BOEM will issue a Notice of Intent (NOI) to Prepare an Environmental Impact Statement (EIS) for Dominion Energy’s Coastal Virginia Offshore Wind project today (2 July), which will open a 30-day public comment period.
Public input will help BOEM determine the important resources and issues, potential impacts to the environment, reasonable alternatives, and mitigation measures to be analysed in the EIS.
The large scale Coastal Virginia Offshore Wind commercial project (CVOW-C), which already has its 12 MW pilot predecessor up and running off Virginia, proposes the construction and operation of up to 205 turbines capable of generating up to 3,000 MW of electricity, according to BOEM’s press release from 1 July.
The project proposal also includes three offshore substations with one possible cable landfall location in Virginia Beach.
During development and construction, the CVOW-C project would generate an average of approximately 900 jobs from 2020-2026, with a peak of approximately 1,500 jobs in 2024 and 2025. During operations and maintenance, the offshore wind farm would support about 1,100 long-term jobs.
Furthermore, if approved, the capacity added by the offshore wind farm would help Virginia reach its legislated goal of securing 5.2 GW of offshore energy by 2034.
Dominion Energy submitted the Construction and Operations Plan (COP) for the large scale wind farm, located approximately 43.5 kilometres offshore Virginia, in December 2020 with a plan to start construction in 2024 and have CVOW-C operational in 2026.
This June, BOEM and the US Army Corps of Engineers (USACE) entered into an agreement in support of planning and reviewing renewable energy projects on the Outer Continental Shelf (OCS).
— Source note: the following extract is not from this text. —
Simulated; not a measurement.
{"formula": "Ba3CaH7", "space_group": "Cmcm", "property": "relaxed structure and formation energy", "method": {"name": "r²SCAN", "program": "dft", "known_error": "On compounds other than oxides and halides in our tests, it missed measured formation enthalpies by 0.06 eV per atom and volumes by 1.6% on average. Its competing phases and elements may have used any of our builds. Put on one zero, their energies agreed within 0.13 meV per atom in nine of ten, but about one magnetic run in fifty ended in another state."}, "notes": ["The hull is built from a list of measured and predicted phases of these elements, in the same method. Most of those were relaxed by a learned potential and then loosely by DFT, which in a few left the potential's cell as it was.", "The states at the Fermi level are averaged over about 0.1 eV.", "The formation energy leaves out zero-point energy, which matters with so much hydrogen.", "A label such as Ba1 counts that element's sites, in the structure's order.", "The formation energy is relative to bcc Ba, fcc Ca and H₂ molecules.", "Our list of phases has no other structure of this formula, so none was compared."], "values": {"formation_energy_eV_per_atom": -0.565, "energy_above_hull_meV_per_atom": 53, "cohesive_energy_eV_per_atom": 2.8, "band_gap_eV": 0.0, "states_at_fermi_level_per_eV_per_atom": 0.29, "unenhanced_sommerfeld_coefficient_mJ_per_K2_per_mol_of_atoms": 0.68, "density_g_per_cm3": 3.39, "volume_Å3_per_atom": 20.46, "magnetic_order": "none", "dimensions_of_bonding": 3, "is_polar": false, "nearest_neighbours_Å": {"Ca–H": 2.31, "Ba–H": 2.6}, "neighbours": {"Ba1": "8 H (2 at 2.67, 2 at 2.68 and 4 at 2.88 Å) [BaH₈ cube]", "Ba2": "7 H at 2.60 to 2.79 Å", "Ca": "6 H (4 at 2.31 and 2 at 2.34 Å) [CaH₆ octahedron, angles 80 to 100°]", "H1 and H3": "4 Ba at 2.60 to 2.68 Å", "H2": "2 Ca at 2.34 Å (134° apart) and 2 Ba at 2.79 Å", "H4": "1 Ca at 2.31 Å and 3 Ba (1 at 2.71, 1 at 2.75 and 1 at 2.88 Å)"}, "shortest_distances_of_other_pairs_Å": {"Ba–Ba": 3.97}, "lowest_mixture_of_other_formulas": [{"formula": "BaH2", "space_group": "Pnma", "share_of_atoms": 0.682, "formation_energy_eV_per_atom": -0.637, "structure_is_from": "the Materials Project"}, {"formula": "CaH2", "space_group": "Pnma", "share_of_atoms": 0.273, "formation_energy_eV_per_atom": -0.673, "structure_is_from": "the Materials Project"}, {"formula": "Ba", "share_of_atoms": 0.045}], "energy_above_that_mixture_meV_per_atom": 53}, "structure": {"cell": {"a": 8.489, "b": 12.297, "c": 8.626}, "sites": [["Ba", "4a", 0, 0, 0], ["Ba", "8g", 0.2338, 0.2661, 0.25], ["Ca", "4b", 0, 0.5, 0], ["H", "4c", 0, 0.129, 0.25], ["H", "4c", 0, 0.4253, 0.25], ["H", "4c", 0, 0.8723, 0.25], ["H", "16h", 0.2091, 0.3807, 0.5229]], "relaxed_in": "r²SCAN", "before_relaxation": {"source": "a calculated one from the Alexandria database", "space_group": "Cmcm", "cell": {"a": 8.487, "b": 12.273, "c": 8.624}, "sites": [["Ba", "4a", 0, 0, 0], ["Ba", "8g", 0.2337, 0.2661, 0.25], ["Ca", "4b", 0, 0.5, 0], ["H", "4c", 0, 0.1284, 0.25], ["H", "4c", 0, 0.425, 0.25], ["H", "4c", 0, 0.8718, 0.25], ["H", "16h", 0.2093, 0.3809, 0.5232]]}}, "notes_on_the_results": {"notes": ["DFT reaches this structure both by itself and after a learned potential has taken the relaxation's first steps. No distortion of lower symmetry was looked for, except any that an order of spins or orbitals brings, so the crystal may be unstable against one.", "Through its 8 H, Ba1 shares edges with 10 Ba and 2 Ca. Through its 7 H, Ba2 shares edges with 7 Ba and 2 Ca, and corners with 1 Ba and 2 Ca. Through its 6 H, Ca shares edges with 6 Ba, and corners with 4 Ba and 2 Ca (Ca–H–Ca 134°).", "No moments survive from a start with parallel spins.", "Its Fermi level lies about 0.8 eV above a gap of about 1.9 eV, with 2 electrons between them for every 22 atoms."]}, "run_times": {"relaxation_and_ground_state": ["The learned potential PET-MAD, first guess at the structure, which DFT may not use (22 atoms): 20 s on 4 vCPUs (Intel Xeon).", "r²SCAN single point, 3 runs (22 atoms): from 15 s (72 k-points, light settings) to 44 s (3×3×3 k-mesh, spin-polarised) on 4 vCPUs (Intel Xeon), summing to 92 s.", "r²SCAN single point, 2 runs (22 atoms): 7 s (72 k-points, spin-polarised, light settings) and 9 s (192 k-points) on 16 vCPUs (Intel Xeon).", "r²SCAN relaxation, 2 runs (22 atoms): 10 s (48 k-points, 2 steps) and 21 s (90 k-points, 5 steps) on 16 vCPUs (Intel Xeon).", "r²SCAN single point with band energies (22 atoms, 128 k-points, bands at 106 k-points): 38 s on 16 vCPUs (Intel Xeon).", "Together these used 30 vCPU-minutes."]}}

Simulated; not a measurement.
{"formula": "CsLaP4O12", "space_group": "P2_1", "property": "surface energy and band edges", "of": {"face": "(1 0 -2)", "termination": "half a plane of O, with O at 0.24 Å beneath it as cut"}, "method": {"name": "r²SCAN on a slab, with HSE06 for the band edges that are marked so", "program": "dft", "known_error": "In our tests on ten faces, ionisation energies were on average 0.4 eV off in HSE06 and 0.8 in r²SCAN, and up to 1.1 and 1.7 too low (MgO), and seven faces' affinities 0.3 and 0.4 eV off on average, and up to 0.9 and 1.2; the surface energy is untested."}, "notes": ["The cut parts groups that share a corner in the crystal, and leaves the bridging O on only one of them. Such a face may bond again in a way that wasn't found, and lie much lower.", "The band edges are the crystal's own, and leave out the face's states in the gap.", "The cut leaves half of one plane on each side, and a face that ends in a whole plane can have very different values.", "The cut breaks 5.4 Cs–O (3.24 to 3.79 Å), 4.1 La–O (2.43 to 2.54 Å) and 1.4 P–O (1.61 Å) bonds per nm², for the two new faces together.", "The slab is bare and stoichiometric. A learned potential (PET-OMat) chose its cut and starting positions, from which r²SCAN relaxed it, with its middle held. A reconstruction may have been missed.", "The remaining notes are on the crystal's structure and ground state.", "The gap in r²SCAN is typically 20 to 30% too narrow, by our tests."], "caution": "Some of these results are doubtful; see the notes after them.", "values": {"surface_energy_J_per_m2": 0.37, "ionisation_energy_eV": 8.6, "electron_affinity_eV": 2.53, "ionisation_energy_hse06_eV": 9.47, "electron_affinity_hse06_eV": 2.29, "gap_at_face_eV": 5.38, "filled_surface_states_above_valence_top_eV": 0.68, "tensile_surface_stress_averaged_over_directions_N_per_m": 0.5, "outer_atoms_move_out_from_slab_middle_A": {"O": {"least": -0.36, "greatest": 0.14}}}, "structure": {"cell": {"a": 7.262, "b": 9.34, "c": 8.883, "beta": 99.41}, "sites": [["Cs", "2a", 0.173, 0.0025, 0.1777], ["La", "2a", 0.2968, 0.837, 0.6973], ["P", "2a", 0.1479, 0.4621, 0.5441], ["P", "2a", 0.1956, 0.41, 0.2278], ["P", "2a", 0.4158, 0.6111, 0.072], ["P", "2a", 0.4392, 0.2299, 0.6267], ["O", "2a", 0.0038, 0.8674, 0.8161], ["O", "2a", 0.0355, 0.8883, 0.4897], ["O", "2a", 0.1591, 0.5979, 0.6316], ["O", "2a", 0.2281, 0.4917, 0.3893], ["O", "2a", 0.2291, 0.5382, 0.1157], ["O", "2a", 0.2926, 0.3546, 0.6406], ["O", "2a", 0.3445, 0.2999, 0.2312], ["O", "2a", 0.3458, 0.0893, 0.5931], ["O", "2a", 0.3557, 0.6826, 0.924], ["O", "2a", 0.424, 0.783, 0.4676], ["O", "2a", 0.427, 0.0068, 0.9102], ["O", "2a", 0.4559, 0.7346, 0.1984]], "relaxed_in": "r²SCAN", "starting_structure": "a measured one from the Crystallography Open Database", "slab": {"atoms": 180, "thickness_A": 20.2, "surface_cell": {"a": 9.34, "b": 15.74, "gamma": 90.0}}}, "ground_state": {"method": "r²SCAN", "program": "dft", "energy_above_hull_meV_per_atom": 0, "magnetic_order": "none"}, "notes_on_the_results": {"notes": ["Relaxing forms new P–O bonds of 1.66 Å in place of severed ones.", "It moves O atoms by up to 2.5 Å, so the values are of a face that has rearranged, and may no longer end as it was cut.", "The gap is wider than any in our tests, so the band edges may be off by more than in those."]}, "run_times": {"this_property": ["The learned potential PET-OMat, first guess at the structure, which DFT may not use (36 atoms): 22 s on 4 vCPUs (AMD EPYC).", "The learned potential PET-OMat, screening and relaxations of candidate slabs, 3 runs (at most 128 atoms): from 4.2 min (1 face) to 15 min (14 faces) on 16 vCPUs, summing to 25 min.", "r²SCAN relaxation in a fixed cell, 6 runs (cell with vacuum): from 53 s (72 atoms, 6 k-points, 11 steps) to 7.7 min (180 atoms, 4 k-points, 9 steps) on 16 vCPUs, summing to 18 min.", "r²SCAN single point, 12 runs: from 7 s (36 atoms, 3×3×3 k-mesh) to 3.8 min (180 atoms, 6 k-points, cell with vacuum) on 16 vCPUs, summing to 12 min.", "r²SCAN single point with band energies, 3 runs (cell with vacuum): from 67 s (108 atoms, 9 k-points, bands at 14 k-points) to 9.9 min (180 atoms, 6 k-points, bands at 12 k-points) on 16 vCPUs, summing to 14 min.", "r²SCAN single point with band energies (36 atoms, 12 k-points, bands at 1 k-point): 35 s on 4 vCPUs (Intel Xeon).", "HSE06 single point with band energies (36 atoms, 12 k-points, bands at 5 k-points): 44 s on 16 vCPUs (Intel Xeon).", "HSE06 single point, 3 runs (cell with vacuum): from 2.2 min (72 atoms, 4 k-points) to 5.5 min (108 atoms, 2 k-points) on 16 vCPUs (Intel Xeon), summing to 10 min.", "Together these used 22 vCPU-hours.", "These runs were for 3 cuts of its faces together."]}}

The agreement allows USACE to provide BOEM additional scientific and technical resources needed to evaluate offshore wind projects on the OCS.
While the scope of the agreement covers all renewable energy activities in the Atlantic, the initial focus will be on the USACE supporting the review of the Coastal Virginia Offshore Wind Commercial project, as well as the Kitty Hawk project offshore North Carolina.